- _What you need to do_: Set down, exactly as written, every line from the top of the records below to the line containing "ordered PbS0.5Se0.5 in #166", both ends included, and no others.

- _Record set_:
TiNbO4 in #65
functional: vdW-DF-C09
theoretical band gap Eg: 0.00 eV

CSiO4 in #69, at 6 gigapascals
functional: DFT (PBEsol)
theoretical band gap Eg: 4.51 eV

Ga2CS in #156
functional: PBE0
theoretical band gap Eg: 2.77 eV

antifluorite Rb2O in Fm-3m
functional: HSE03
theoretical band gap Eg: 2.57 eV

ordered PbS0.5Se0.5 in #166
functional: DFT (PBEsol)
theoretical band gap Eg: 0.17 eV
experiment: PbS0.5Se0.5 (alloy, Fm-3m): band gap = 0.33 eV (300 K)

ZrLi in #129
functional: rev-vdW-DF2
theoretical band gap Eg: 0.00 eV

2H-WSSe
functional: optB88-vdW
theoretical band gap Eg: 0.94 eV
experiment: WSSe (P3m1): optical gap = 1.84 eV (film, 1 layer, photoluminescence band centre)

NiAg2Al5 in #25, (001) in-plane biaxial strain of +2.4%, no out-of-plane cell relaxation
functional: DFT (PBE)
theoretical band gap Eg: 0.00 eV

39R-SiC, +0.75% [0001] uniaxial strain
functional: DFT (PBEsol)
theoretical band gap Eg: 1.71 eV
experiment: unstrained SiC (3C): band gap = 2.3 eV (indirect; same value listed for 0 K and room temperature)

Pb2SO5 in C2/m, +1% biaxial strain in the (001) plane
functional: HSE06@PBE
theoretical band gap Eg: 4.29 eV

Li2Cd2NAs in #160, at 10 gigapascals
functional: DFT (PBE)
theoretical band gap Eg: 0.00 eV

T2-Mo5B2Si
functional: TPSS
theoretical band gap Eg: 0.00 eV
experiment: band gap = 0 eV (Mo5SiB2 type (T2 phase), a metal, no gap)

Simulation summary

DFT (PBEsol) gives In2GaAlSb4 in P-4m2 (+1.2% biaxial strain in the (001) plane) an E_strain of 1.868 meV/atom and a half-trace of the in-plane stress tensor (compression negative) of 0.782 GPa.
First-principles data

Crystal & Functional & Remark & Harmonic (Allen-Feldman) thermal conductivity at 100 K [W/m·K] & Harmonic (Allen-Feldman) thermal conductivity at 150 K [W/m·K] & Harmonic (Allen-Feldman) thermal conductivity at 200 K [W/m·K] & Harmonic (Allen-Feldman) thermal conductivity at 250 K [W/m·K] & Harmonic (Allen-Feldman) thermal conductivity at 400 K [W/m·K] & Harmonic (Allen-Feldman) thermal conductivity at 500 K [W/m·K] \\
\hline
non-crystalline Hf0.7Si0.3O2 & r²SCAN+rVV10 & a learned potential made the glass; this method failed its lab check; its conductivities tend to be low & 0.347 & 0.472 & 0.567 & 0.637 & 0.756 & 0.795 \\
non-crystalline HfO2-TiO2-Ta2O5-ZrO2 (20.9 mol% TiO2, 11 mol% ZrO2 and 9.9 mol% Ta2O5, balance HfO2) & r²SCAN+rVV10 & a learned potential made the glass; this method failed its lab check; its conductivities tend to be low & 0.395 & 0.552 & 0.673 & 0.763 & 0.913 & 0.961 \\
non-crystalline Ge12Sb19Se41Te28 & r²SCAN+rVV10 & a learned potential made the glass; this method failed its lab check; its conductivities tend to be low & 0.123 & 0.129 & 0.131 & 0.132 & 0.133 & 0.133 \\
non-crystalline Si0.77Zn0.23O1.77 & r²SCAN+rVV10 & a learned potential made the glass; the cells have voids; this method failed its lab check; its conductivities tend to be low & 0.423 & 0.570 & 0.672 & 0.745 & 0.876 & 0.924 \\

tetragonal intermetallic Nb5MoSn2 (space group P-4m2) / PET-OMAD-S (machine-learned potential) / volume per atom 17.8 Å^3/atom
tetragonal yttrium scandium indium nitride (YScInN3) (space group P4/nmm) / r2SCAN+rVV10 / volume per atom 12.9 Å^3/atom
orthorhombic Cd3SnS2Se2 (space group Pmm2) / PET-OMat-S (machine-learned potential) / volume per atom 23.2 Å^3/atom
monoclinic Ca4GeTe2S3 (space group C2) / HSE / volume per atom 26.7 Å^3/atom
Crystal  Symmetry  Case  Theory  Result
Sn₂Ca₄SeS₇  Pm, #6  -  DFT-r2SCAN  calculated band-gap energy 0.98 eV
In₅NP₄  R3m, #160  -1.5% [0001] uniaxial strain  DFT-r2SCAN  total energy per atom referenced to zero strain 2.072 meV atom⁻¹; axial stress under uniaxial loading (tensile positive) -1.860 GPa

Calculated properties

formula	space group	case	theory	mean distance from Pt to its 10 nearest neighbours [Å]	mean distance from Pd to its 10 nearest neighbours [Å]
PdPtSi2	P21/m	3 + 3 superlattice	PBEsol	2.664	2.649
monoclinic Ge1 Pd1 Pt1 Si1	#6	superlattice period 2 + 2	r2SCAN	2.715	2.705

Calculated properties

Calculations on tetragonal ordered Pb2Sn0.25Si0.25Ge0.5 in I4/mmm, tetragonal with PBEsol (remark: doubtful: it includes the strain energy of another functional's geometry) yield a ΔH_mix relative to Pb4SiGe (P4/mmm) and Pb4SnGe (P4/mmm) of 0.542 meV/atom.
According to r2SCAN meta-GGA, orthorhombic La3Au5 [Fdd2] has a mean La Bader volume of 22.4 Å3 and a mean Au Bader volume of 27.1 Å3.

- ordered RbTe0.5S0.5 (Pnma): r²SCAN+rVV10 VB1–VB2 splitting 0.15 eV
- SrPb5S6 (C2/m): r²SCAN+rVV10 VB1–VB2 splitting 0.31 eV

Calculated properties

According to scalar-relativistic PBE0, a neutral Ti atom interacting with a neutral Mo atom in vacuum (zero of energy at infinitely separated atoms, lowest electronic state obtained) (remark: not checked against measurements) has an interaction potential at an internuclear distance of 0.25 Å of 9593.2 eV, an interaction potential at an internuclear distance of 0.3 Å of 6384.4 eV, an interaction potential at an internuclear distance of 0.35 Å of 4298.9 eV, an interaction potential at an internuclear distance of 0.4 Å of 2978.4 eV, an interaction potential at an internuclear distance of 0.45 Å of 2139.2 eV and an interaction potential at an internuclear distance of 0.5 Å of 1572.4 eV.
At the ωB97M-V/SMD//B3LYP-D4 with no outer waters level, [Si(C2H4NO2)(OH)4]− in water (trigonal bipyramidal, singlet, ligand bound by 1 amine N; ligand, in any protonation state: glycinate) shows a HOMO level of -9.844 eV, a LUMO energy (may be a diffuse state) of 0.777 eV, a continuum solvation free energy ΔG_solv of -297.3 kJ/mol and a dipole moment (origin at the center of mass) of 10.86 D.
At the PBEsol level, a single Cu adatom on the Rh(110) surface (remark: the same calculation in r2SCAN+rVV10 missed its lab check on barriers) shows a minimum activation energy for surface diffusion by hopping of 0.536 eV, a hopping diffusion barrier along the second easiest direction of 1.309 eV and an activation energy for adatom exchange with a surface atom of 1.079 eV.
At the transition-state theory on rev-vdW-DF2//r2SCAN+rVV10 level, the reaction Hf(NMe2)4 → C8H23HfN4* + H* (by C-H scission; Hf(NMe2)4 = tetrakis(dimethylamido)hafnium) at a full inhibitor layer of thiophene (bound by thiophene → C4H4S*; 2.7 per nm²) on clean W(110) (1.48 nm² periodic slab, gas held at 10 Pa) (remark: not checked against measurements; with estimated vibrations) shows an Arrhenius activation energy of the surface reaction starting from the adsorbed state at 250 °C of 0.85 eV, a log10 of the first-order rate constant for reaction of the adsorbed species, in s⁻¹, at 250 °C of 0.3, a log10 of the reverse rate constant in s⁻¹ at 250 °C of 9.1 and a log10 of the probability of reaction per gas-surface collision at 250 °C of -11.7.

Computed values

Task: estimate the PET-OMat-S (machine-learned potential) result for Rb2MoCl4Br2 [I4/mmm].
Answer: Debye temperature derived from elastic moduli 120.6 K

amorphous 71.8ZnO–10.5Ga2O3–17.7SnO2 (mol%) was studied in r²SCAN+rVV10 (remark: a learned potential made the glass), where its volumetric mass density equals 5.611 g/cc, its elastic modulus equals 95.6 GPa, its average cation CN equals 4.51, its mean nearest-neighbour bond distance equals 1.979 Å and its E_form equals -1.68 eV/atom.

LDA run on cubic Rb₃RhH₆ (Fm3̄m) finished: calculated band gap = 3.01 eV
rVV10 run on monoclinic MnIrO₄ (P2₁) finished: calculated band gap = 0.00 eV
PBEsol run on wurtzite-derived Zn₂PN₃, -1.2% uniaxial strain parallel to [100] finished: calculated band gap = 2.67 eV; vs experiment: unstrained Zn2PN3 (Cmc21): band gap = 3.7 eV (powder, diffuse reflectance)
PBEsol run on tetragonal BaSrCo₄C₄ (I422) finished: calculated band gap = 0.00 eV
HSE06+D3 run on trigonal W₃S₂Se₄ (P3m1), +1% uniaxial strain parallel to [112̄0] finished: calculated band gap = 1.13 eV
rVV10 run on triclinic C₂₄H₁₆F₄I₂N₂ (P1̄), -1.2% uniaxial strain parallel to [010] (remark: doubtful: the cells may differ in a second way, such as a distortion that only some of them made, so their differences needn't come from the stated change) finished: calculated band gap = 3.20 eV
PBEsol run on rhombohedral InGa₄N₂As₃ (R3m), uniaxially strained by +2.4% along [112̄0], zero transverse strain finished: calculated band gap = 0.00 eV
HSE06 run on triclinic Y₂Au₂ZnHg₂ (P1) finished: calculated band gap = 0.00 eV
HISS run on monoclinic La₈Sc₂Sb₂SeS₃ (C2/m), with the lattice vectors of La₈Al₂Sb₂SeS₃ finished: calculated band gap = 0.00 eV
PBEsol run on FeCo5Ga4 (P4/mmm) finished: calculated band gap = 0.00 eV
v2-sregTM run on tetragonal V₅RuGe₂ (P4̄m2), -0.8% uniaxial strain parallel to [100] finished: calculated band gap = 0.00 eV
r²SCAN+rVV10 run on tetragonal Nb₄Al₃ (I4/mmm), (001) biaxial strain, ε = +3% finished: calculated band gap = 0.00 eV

- _Task result_:
TiNbO4 in #65
functional: vdW-DF-C09
theoretical band gap Eg: 0.00 eV

CSiO4 in #69, at 6 gigapascals
functional: DFT (PBEsol)
theoretical band gap Eg: 4.51 eV

Ga2CS in #156
functional: PBE0
theoretical band gap Eg: 2.77 eV

antifluorite Rb2O in Fm-3m
functional: HSE03
theoretical band gap Eg: 2.57 eV

ordered PbS0.5Se0.5 in #166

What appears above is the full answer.